* What is being asked
Work out how many lines of the material below mention the word "zircon"; reply with the number only.

.....

In2NP (space group P-4m2) by LDA -> Hill shear modulus 37.42 GPa, E_VRH 99.51 GPa, elastic stiffness constant C11 162.8 GPa, elastic stiffness constant C12 52.34 GPa, elastic stiffness constant C13 80.00 GPa, elastic stiffness constant C33 126.1 GPa
Ge₅C₃ (space group Pmm2) by GFN1-xTB (tight binding) -> Hill shear modulus 72.52 GPa, E_VRH 181.2 GPa
GeSSe (space group P3m1) by PBE+D3(BJ) -> Hill shear modulus 22.45 GPa, E_VRH 56.54 GPa, elastic stiffness constant C11 128.9 GPa, elastic stiffness constant C12 42.44 GPa, elastic stiffness constant C13 16.12 GPa, elastic stiffness constant C33 32.63 GPa
In₃Al₃PSb₅ (space group Pm) by PET-OMAD-S (machine-learned potential) -> Hill shear modulus 22.02 GPa, E_VRH 57.40 GPa
CdZn₄Te₅ (space group R3m) by SevenNet-l3i5+D3(BJ) (machine-learned potential) -> Hill shear modulus 16.59 GPa, E_VRH 44.62 GPa, elastic stiffness constant C11 75.43 GPa, elastic stiffness constant C12 36.11 GPa, elastic stiffness constant C13 31.09 GPa, elastic stiffness constant C33 84.81 GPa
MoWCo₄ (space group F-43m) by EAM (force field) -> Hill shear modulus 77.48 GPa, E_VRH 205.3 GPa, elastic stiffness constant C11 276.1 GPa, elastic stiffness constant C12 155.2 GPa, elastic stiffness constant C44 91.45 GPa
SnAl₆ (space group C2/m) by PET-OMat-S (machine-learned potential) -> Hill shear modulus 13.44 GPa, E_VRH 37.57 GPa
GaAlP₂ (space group P3m1), on the lattice of GaAlAs2 by PBE -> Hill shear modulus 42.45 GPa, E_VRH 95.55 GPa, elastic stiffness constant C11 103.6 GPa, elastic stiffness constant C12 16.69 GPa, elastic stiffness constant C13 7.08 GPa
LuMoO<sub>4</sub>Br in P-1
functional: HSE06
wavenumber of the lowest-lying optical phonon at the Brillouin zone centre (negative if imaginary): 50.69 cm^-1

RbCdP in P6<sub>3</sub>/mmc
functional: GGA-PBEsol
wavenumber of the lowest-lying optical phonon at the Brillouin zone centre (negative if imaginary): 44.51 cm^-1
κ<sub>l</sub>,avg (300 K): 2.121 W/(m·K)
lattice thermal conductivity perpendicular to the c axis at 300 K: 2.556 W/(m·K)
κ<sub>ph</sub> ∥ c at 300 K: 1.251 W/(m·K)
average lattice thermal conductivity of the isotopically pure crystal at 300 K: 2.147 W/(m·K)

Mg<sub>2</sub>ZnO<sub>3</sub> in Cc, +2.4% biaxial strain in the (001) plane
functional: GGA-PBEsol
wavenumber of the lowest-lying optical phonon at the Brillouin zone centre (negative if imaginary): 119.8 cm^-1
average electronic part of the relative permittivity: 3.588
directionally averaged long-wavelength refractive index: 1.894

AgAu<sub>2</sub> in C2/m
functional: GGA-PBEsol
wavenumber of the lowest-lying optical phonon at the Brillouin zone centre (negative if imaginary): 72.88 cm^-1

DFT results

formula, symmetry, system, method, remark, result
hexagonal MoSeS, P-6m2, -, DFT (r2SCAN), -, shear modulus 27 GPa; Young's modulus 67 GPa
Li3VO4, P-43m, (110) surface, r2SCAN+rVV10, -, surface energy 1.06 J/m2
Rb2Sc2Te3S, R3m, -, DFT (r2SCAN), -, electronic permittivity by r2SCAN 6.82
cubic Co13Ni16, I-43m, -, DFT (r2SCAN), -, energy of the cheapest swap of two unlike atoms -0.04 eV
orthorhombic CsRbSc4Hf6N12, Pmma, -, DFT (r2SCAN), -, bulk modulus 174 GPa
triclinic Fe2Mo3O12, P-1, -, r2SCAN+U+rVV10, -, density 3.98 g/cm³; energy above competing phases 33 meV/atom
orthorhombic B2AsP, Pna21, H_i defect, "the study of a defect (r2SCAN, against HSE06's band edges)", -, "defect's formation energy in mid-gap, under the growth that favours it 2.86 eV"
cubic Zn15GeTe16, I-43m, (321) surface, r2SCAN+rVV10, perhaps lowered by a distortion, surface energy 0.49 J/m2
PdCu2Be3, P-3m1, -, DFT (r2SCAN), -, volume 10.2 Å³/atom
Y6Mg3O2N2Se6F2, P-1, (111) surface, r2SCAN+rVV10, -, surface energy 0.75 J/m2
Ca3Ga2Te2O12, P1, (10-1) surface, DFT (r2SCAN), may be polar, surface energy 1.25 J/m2
orthorhombic Cd31RhTe24Se8, Cmm2, -, r2SCAN+rVV10, -, largest atomic moment 1.58 μB; magnetisation 0.00 T; lead of parallel spins over the best other order -8 meV per magnetic atom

{"formula": "Mg₂SnGeAs₄", "sg": "I4̄", "xc": "hybrid DFT (HSE06)", "electron effective mass [m_e]": 0.10}
{"formula": "InAl₂AsSb₂", "sg": "P3m1", "xc": "DFT (r2SCAN)", "remark": "doubtful: the gap is so narrow that the bands may be inverted", "electron effective mass [m_e]": 0.09}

Calculated properties

Formula, Symmetry, Method, Calculated lowest direct band-gap energy E_dir [eV]
Al₄AsP₃, Amm2, GW (G0W0 from PBEsol), 2.097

First-principles data

According to r2SCAN, YMo (C2/m) has a crystallographic density Dx of 6.30 g/cm^3, a decomposition energy ΔEd (compound minus competing phases) of 97 meV per atom, a crystal binding energy relative to isolated atoms of 4.78 eV atom⁻¹ and a D(EF) of 0.81 per eV per atom.
At the PBEsol level, Co3Cu5 (R-3m) (remark: the magnetic order is undecided) shows a magnetic moment of 0.20 μB per atom.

Ge1 Ir1 Si1 in P63/mmc / PET-MAD-S 1.6 (machine-learned potential) / lowest optical phonon frequency at Γ (imaginary shown as negative): -141.7 cm^-1
V2WMoSe8 in P-6m2 / rev-vdW-DF2 / formation energy: -0.67 eV/atom
L12 LuGa3 / PBEsol / average volume per atom: 17.8 Å3/atom [observed: volume 18.11 Å³/atom (diffraction)]
2H-Si0.5Ge0.5 / PBEsol / calculated minimum vertical band gap: 0.388 eV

DFT results

Pr4Mn8GeSi3C4 [Pm], (40-1) surface by DFT-r2SCAN => surface energy σ 1.74 J/m2
Heusler Co2ZrSn, double counting: fixed, bands: pbesol, kelvin: 600 by PBEsol+DMFT at 600 K with a fixed double counting => smaller of the magnetic-ion shares of the valence and conduction band edge states in DMFT, taken as 0 when no gap exists or a wide band sets it 0.00 %
ZrSn2O4 [P21/c] by r²SCAN+rVV10 => cell volume per atom 16.6 Å³ per atom
NiSbO3 [R-3], start: HSE06 by spin-polarised G0W0@HSE06 => E(lowest unoccupied d) − E_CBM (G₀W₀/HSE06) 2.33 eV
Co2Be [Pnma], (001) surface by DFT-r2SCAN (remark: perhaps lowered by a distortion) => surface energy σ 2.23 J/m2
BaCoZnAs2 [I-4m2] by DFT-r2SCAN => compression modulus 55 GPa
antimony (Sb) [Imma], (011) surface by r²SCAN+D4 => surface energy σ 0.28 J/m2
ZnW2O5 [P1] by DFT-r2SCAN => magnetization M 0.00 μB per atom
Computed values

A Zn atom (bonded to 3 O and 1 H; to 5 O without the defect; 1.63 Å from the defect) at an O vacancy holding one H (charge -1; as H on metal; the missing O was bonded to 1 In, 1 Ga and 1 Zn; nearest metals Zn at 1.6 Å, Ga at 2.1 Å, In at 2.7 Å, In at 3.6 Å and In at 3.7 Å) in low-density a-InGaZnO4 (ρ = 5.24 g/cm³) was studied in HSE06 on r2SCAN geometries (remark: such values missed their lab check; a learned potential made the glass; metals trap two of the electrons, and in HSE06 such forms are almost never as stable as charge +1; includes a lasting rearrangement of the glass), where its quadrupole coupling C_Q of ⁶⁷Zn equals -24.2 MHz.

crystal & symmetry & theory & result & experiment \\
\hline
O1-nickel dioxide & No. 164 & r2SCAN+U & crystal density 4.89 g/cm3 & - \\
rhombohedral YBe3O3F3 & No. 146 & r²SCAN & crystal density 3.64 g/cm3; decomposition energy ΔEd (compound minus competing phases) 204 meV atom⁻¹; cohesive energy (E_coh) 6.04 eV/atom & - \\
tetragonal SrPbSeS & No. 123 & r2SCAN+rVV10 & crystal density 5.98 g/cm3; decomposition energy ΔEd (compound minus competing phases) 19 meV atom⁻¹; cohesive energy (E_coh) 4.27 eV/atom & - \\
monoclinic CsCoMn2O6 & No. 12 & r2SCAN+U & crystal density 4.43 g/cm3; decomposition energy ΔEd (compound minus competing phases) -68 meV atom⁻¹ & - \\
triclinic NiCoO3 & No. 2 & r2SCAN+U & crystal density 6.02 g/cm3; decomposition energy ΔEd (compound minus competing phases) 65 meV atom⁻¹ & - \\
monoclinic OsAsS & No. 4 & r2SCAN+rVV10 & crystal density 10.08 g/cm3; decomposition energy ΔEd (compound minus competing phases) 12 meV atom⁻¹; cohesive energy (E_coh) 5.35 eV/atom & OsAsS (arsenopyrite type, P21/c): density = 10.07 g/cm³ (298 K, X-ray density) \\
orthorhombic Na3Au2InO4 & No. 23 & r²SCAN & crystal density 6.29 g/cm3; decomposition energy ΔEd (compound minus competing phases) 185 meV atom⁻¹; cohesive energy (E_coh) 3.51 eV/atom & - \\
MgTiRuSn & F-43m & r²SCAN & crystal density 7.36 g/cm3; cohesive energy (E_coh) 4.33 eV/atom & - \\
Task: estimate the LDA result for a (0001) film of HfSi2 (about 11 Å thick).
Answer: DOS within ~0.2 eV of E_F 0.369 states/eV per atom

Task: estimate the PET-OMat-S (machine-learned potential) result for orthorhombic Co2Ni2PdSi10 [Imm2].
Answer: enthalpy of formation -0.38 eV per atom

First-principles data

The initial uptake of (tert-butylimido)tris(dimethylamido)tantalum after the inhibitor aniline (100 Pa; a layer with a one-molecule gap in each cell wherever it stays) on W(110) (clean) vs. a-SiO2 (4.1 OH nm⁻²) (precursor pressure of 10 Pa) was studied in transition-state theory on r2SCAN+rVV10 (no better than guessing on published processes) (remark: this method missed its lab check on sticking probabilities; first steps on ideal surfaces, not a film's selectivity; one patch of a glass that a learned potential made; the slab has a lower form; this approach missed its lab check on selectivity; uptake on W(110) may be too high), where its log10 uptake rate on W(110) minus log10 uptake rate on SiO2 at 150 °C equals 0.0 and its log10 uptake rate on W(110) minus log10 uptake rate on SiO2 at 250 °C equals 0.0.

Within HSE06 hybrid DFT, a defect pair of an Al-on-Zn substitution and a N-on-O substitution (AlZn–NO) in InGaZnO4 (indium gallium zinc oxide) (space group No. 10) (ordered cation distribution, stable (not metastable) configuration for each charge state) (remark: the supercell may bias an open shell's anisotropy; not checked against measurements) is found to have a lowest of the three principal elastic dipole components, charge +1, Fermi level pinned to the VBM (positive = lattice dilation) of -4.6 eV, an intermediate principal value of the elastic dipole tensor (positive = expansive) for charge state +1, Fermi level at the VBM of -3.5 eV and a maximum eigenvalue of the elastic dipole tensor Pij for q = +1 and EF = E_VBM (positive = expansive) of 2.7 eV.

hydrolytic cleavage of the silicon–oxygen bond of the SiO2 model compound Si(OSiH3)2(OH)-OSiH3 facilitated by aqueous HF (3 additional explicit water molecules, 1 M etchant, associative pathway, not the lowest path found) was studied in ωB97M-V/SMD//B3LYP-D4 (remark: this method missed its lab check), where its maximum Gibbs energy rise from the reactants or any minimum to a later transition state at 25 °C equals 88.6 kJ mol⁻¹.

Within r2SCAN ΔSCF on r2SCAN+rVV10 geometries, an O atom (bonded to N) of intact adsorbed NO on clean Ru(0001) surface (adsorption density 0.99 nm⁻²) is found to have an O 1s binding energy (referenced to the Fermi level, calibrated to one measured line) of 530.20 eV.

DFT results

Within rVV10, ordered In0.5Ga0.5Se0.5Te0.5 (space group P3m1) (remark: doubtful: it relaxed to a cell whose proportions differ from the given one's by over 8%) is found to have a calculated band gap Eg of 0.21 eV.
NaHg2GaO4 (space group I-42m) was studied in r²SCAN0, where its calculated band gap Eg equals 2.12 eV.
zeta-V4C3 (10-11) (5.0 Å thick film) was studied in DFT (PBEsol), where its calculated band gap Eg equals 0.00 eV.
Within SCAN+rVV10, the (100) surface of Mn2Fe3Ni2 (space group C2/m) (14.8 Å film) (remark: not the ground state) is found to have a calculated band gap Eg of 0.00 eV.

r2SCAN predicts that Co3 Mo1 W1 (Cc, No. 9) has a volume of 12.3 A^3/atom.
DFT results

PBEsol gives CrSbF6 (R-3) a lowest optical phonon at the zone centre (negative if imaginary) of 91.09 cm⁻¹. PET-OMat-S (machine-learned potential) predicts that ZrMoN (#157) has a lowest optical phonon at the zone centre (negative if imaginary) of 120.2 cm⁻¹. PBEsol gives Cd2Cu4S3Se3 (#156) a lowest optical phonon at the zone centre (negative if imaginary) of 23.12 cm⁻¹. PBEsol predicts that Sr4SnSe5 (R-3m) has a lowest optical phonon at the zone centre (negative if imaginary) of 40.45 cm⁻¹, a mean electronic relative permittivity of 6.855 and a long-wavelength refractive index (mean over directions) of 2.618. PET-OMAD-S (machine-learned potential) gives NaBrF2 (#194) (at a pressure of 12 GPa) a lowest optical phonon at the zone centre (negative if imaginary) of -83.17 cm⁻¹. HSE06 gives WPt2Ni (#47) a lowest optical phonon at the zone centre (negative if imaginary) of 98.94 cm⁻¹. GFN1-xTB (tight binding) gives AlGa3P2As2 (#156) (at a pressure of 4 GPa) a lowest optical phonon at the zone centre (negative if imaginary) of 41.44 cm⁻¹. PBEsol gives PbSnO3 (lead metastannate) (#160) a lowest optical phonon at the zone centre (negative if imaginary) of 63.39 cm⁻¹, a mean electronic relative permittivity of 5.827, a long-wavelength refractive index (mean over directions) of 2.414 and a birefringence (extraordinary less ordinary index) of -0.034.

With r²SCAN+U, we obtain for NiEr2BaO5 [Immm] a bulk modulus of 152 GPa.
Calculations on Co2FeW [P4/mmm] with DFT-r2SCAN yield a bulk modulus of 263 GPa.
Calculations on Sn5Pd2Mg4 [P2/m] with DFT-r2SCAN yield a bulk modulus of 60 GPa.
Calculations on MoYN2 [Pnma] with DFT-r2SCAN yield a bulk modulus of 225 GPa.
Calculations on Ru3YSi2 [P6/mmm] with DFT-r2SCAN yield a bulk modulus of 195 GPa.
Calculations on Sc2IrAg [Fm-3m] with DFT-r2SCAN yield a bulk modulus of 132 GPa.
With r²SCAN+U, we obtain for Ga2Mn3O8 [C2/m] a bulk modulus of 122 GPa.
Calculations on Zn2Ni9Sb [P4/mmm] with DFT-r2SCAN yield a bulk modulus of 190 GPa.
Calculations on Al2PtSrSi [I4mm] with DFT-r2SCAN yield a bulk modulus of 93 GPa.
Calculations on Bi5Au2Sr5 [C2/m] with r²SCAN+rVV10 yield a bulk modulus of 40 GPa.
Calculations on cubic SrGeO3 with DFT-r2SCAN yield a bulk modulus of 193 GPa. Experiment gives it a bulk modulus of 203 GPa (powder, synchrotron X-ray diffraction at 22-55 GPa).
Calculations on Mg2NiRuSb2 [Ibam] with DFT-r2SCAN yield a bulk modulus of 90 GPa.
With r²SCAN+U, we obtain for Fe2SrBa3O9 [P-3m1] a bulk modulus of 98 GPa.
With DFT-r2SCAN, we obtain for Li15Si4 [I-43d] a bulk modulus of 30 GPa. In the lab, it shows a bulk modulus of 28.4 GPa (powder, 295 K, synchrotron XRD in a diamond anvil cell).
Calculations on VNaRb2F6 [R-3m] with r²SCAN+U yield a bulk modulus of 48 GPa.
Calculations on Pd2ZrSb [P63/mmc] with DFT-r2SCAN yield a bulk modulus of 149 GPa.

{"compound": "bare Ru(0001) as against amorphous Ta2O5 with 4.7 × 10¹⁴ OH/cm²", "system": "initial uptake of tricarbonyl(1,3-cyclohexadiene)ruthenium with no inhibitor, at 10 Pa precursor", "method": "transition-state theory on r²SCAN+rVV10 (no better than guessing on published processes)", "remark": "this method missed its lab check on sticking probabilities; first steps on ideal surfaces, not a film's selectivity; one patch of a glass that a learned potential made; the slab has a lower form; this approach missed its lab check on selectivity; uptake on Ru(0001) may be too high; uptake on Ta2O5 may be too low", "log10[uptake rate on Ru(0001) / uptake rate on Ta2O5] at 150 °C": 11.8, "log10[uptake rate on Ru(0001) / uptake rate on Ta2O5] at 250 °C": 11.0, "log10[uptake rate on Ru(0001) / uptake rate on Ta2O5] at 350 °C": 10.1}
First-principles data

compound & space group & method & remark & result \\
\hline
CoH$_2$Na$_2$O$_6$P$_2$ & #19 & r2SCAN+U and HSE06 & signs depend on the cell's orientation & piezoelectric strain coefficient (d14) 2.1 pC/N; piezoelectric strain coefficient (d25) 2.0 pC/N; piezoelectric strain coefficient (d36) -0.1 pC/N \\
MgZn3W4O16 & P2 & r2SCAN meta-GGA & signs depend on the cell's orientation & piezoelectric strain coefficient (d34) -4.4 pC/N; piezoelectric strain coefficient (d36) -3.1 pC/N \\
O$_9$P$_2$Se$_2$ & #9 & r2SCAN meta-GGA & signs depend on the cell's orientation & piezoelectric strain coefficient (d11) -5.0 pC/N; piezoelectric strain coefficient (d12) 14.0 pC/N; piezoelectric strain coefficient (d13) -3.3 pC/N; piezoelectric strain coefficient (d15) -15.7 pC/N; piezoelectric strain coefficient (d24) -1.9 pC/N; piezoelectric strain coefficient (d26) -7.6 pC/N \\
Ge$_2$O$_7$S & #31 & r2SCAN+rVV10 and r2SCAN & signs depend on the cell's orientation & piezoelectric strain coefficient (d15) 9.3 pC/N; piezoelectric strain coefficient (d24) 16.5 pC/N; piezoelectric strain coefficient (d31) -4.5 pC/N; piezoelectric strain coefficient (d32) -4.1 pC/N; piezoelectric strain coefficient (d33) 10.5 pC/N \\
Zr2RuPdSb2 & I-42d & r2SCAN meta-GGA & signs depend on the cell's orientation & piezoelectric strain coefficient (d14) 5.2 pC/N; piezoelectric strain coefficient (d36) 7.3 pC/N \\
Ba3Fe3TaSi2O14 & P321 & r2SCAN+U and HSE06 & signs depend on the cell's orientation & piezoelectric strain coefficient (d11) -6.8 pC/N; piezoelectric strain coefficient (d14) 2.2 pC/N \\
BBrO$_3$Pb$_2$ & #150 & r2SCAN meta-GGA & signs depend on the cell's orientation & piezoelectric strain coefficient (d11) 1.4 pC/N; piezoelectric strain coefficient (d14) -7.8 pC/N \\
NbO$_{25}$Ta$_9$ & #82 & r2SCAN meta-GGA & signs depend on the cell's orientation & piezoelectric strain coefficient (d14) -0.2 pC/N; piezoelectric strain coefficient (d15) -1.7 pC/N; piezoelectric strain coefficient (d31) -0.6 pC/N; piezoelectric strain coefficient (d36) -1.5 pC/N \\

Task: estimate the PET-OMat, Reuss's bound at 300 K, on a structure that the potential relaxed and DFT didn't result for EuIrGe3 [I4mm].
Answer: bulk modulus 82 GPa
Experimentally, it has a bulk modulus of 100 GPa (powder, 295 K, synchrotron XRD to 38 GPa in neon).

Task: estimate the PET-OMat, Reuss's bound at 300 K, on a structure that the potential relaxed and DFT didn't result for hexagonal MgEu9B20O41S2 [No. 176].
Answer: bulk modulus 102 GPa

Q: What does vdW-DF3-opt2 give for zinc-blende AlAs [F-43m]?
A: The bulk modulus is 69 GPa.
As measured, it has a bulk modulus of 77.9 GPa (zincblende).

Task: estimate the HSEsol result for LiAlSi2O6 [C2/c].
Answer: bulk modulus 150 GPa
Measurements on LiAlSi2O6 (C2/c) find a bulk modulus of 138.3 GPa (low-pressure clinopyroxene C2/c, single crystal, single-crystal X-ray diffraction compression).

Task: estimate the B3LYP result for karrooite (Ti2MgO5).
Answer: bulk modulus 173 GPa
In experiments on it, the bulk modulus is 158 GPa (karrooite (pseudobrookite type), disordered cations, K' fixed at 4, high-pressure X-ray diffraction).

Q: What does BLYP give for delafossite CoPdO2 [R-3m]?
A: The bulk modulus is 181 GPa.
As measured, it has a bulk modulus of 224 GPa (3-layer polytype, powder, high-pressure XRD to 10 GPa).

Task: estimate the MS2 result for yttrium gallium garnet (Ga5Y3O12).
Answer: bulk modulus 171 GPa
Measurements on it find a bulk modulus of 175 GPa (garnet, single crystal, from measured elastic constants, Brillouin scattering).

Q: What does PET-OMAD, Reuss's bound at 300 K, on a structure that the potential relaxed and DFT didn't give for zircon-type ZrSiO4?
A: The bulk modulus is 203 GPa.
In experiments on it, the bulk modulus is 233.3 GPa (zircon, 293 K, resonant ultrasound spectroscopy).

.....

* Result
2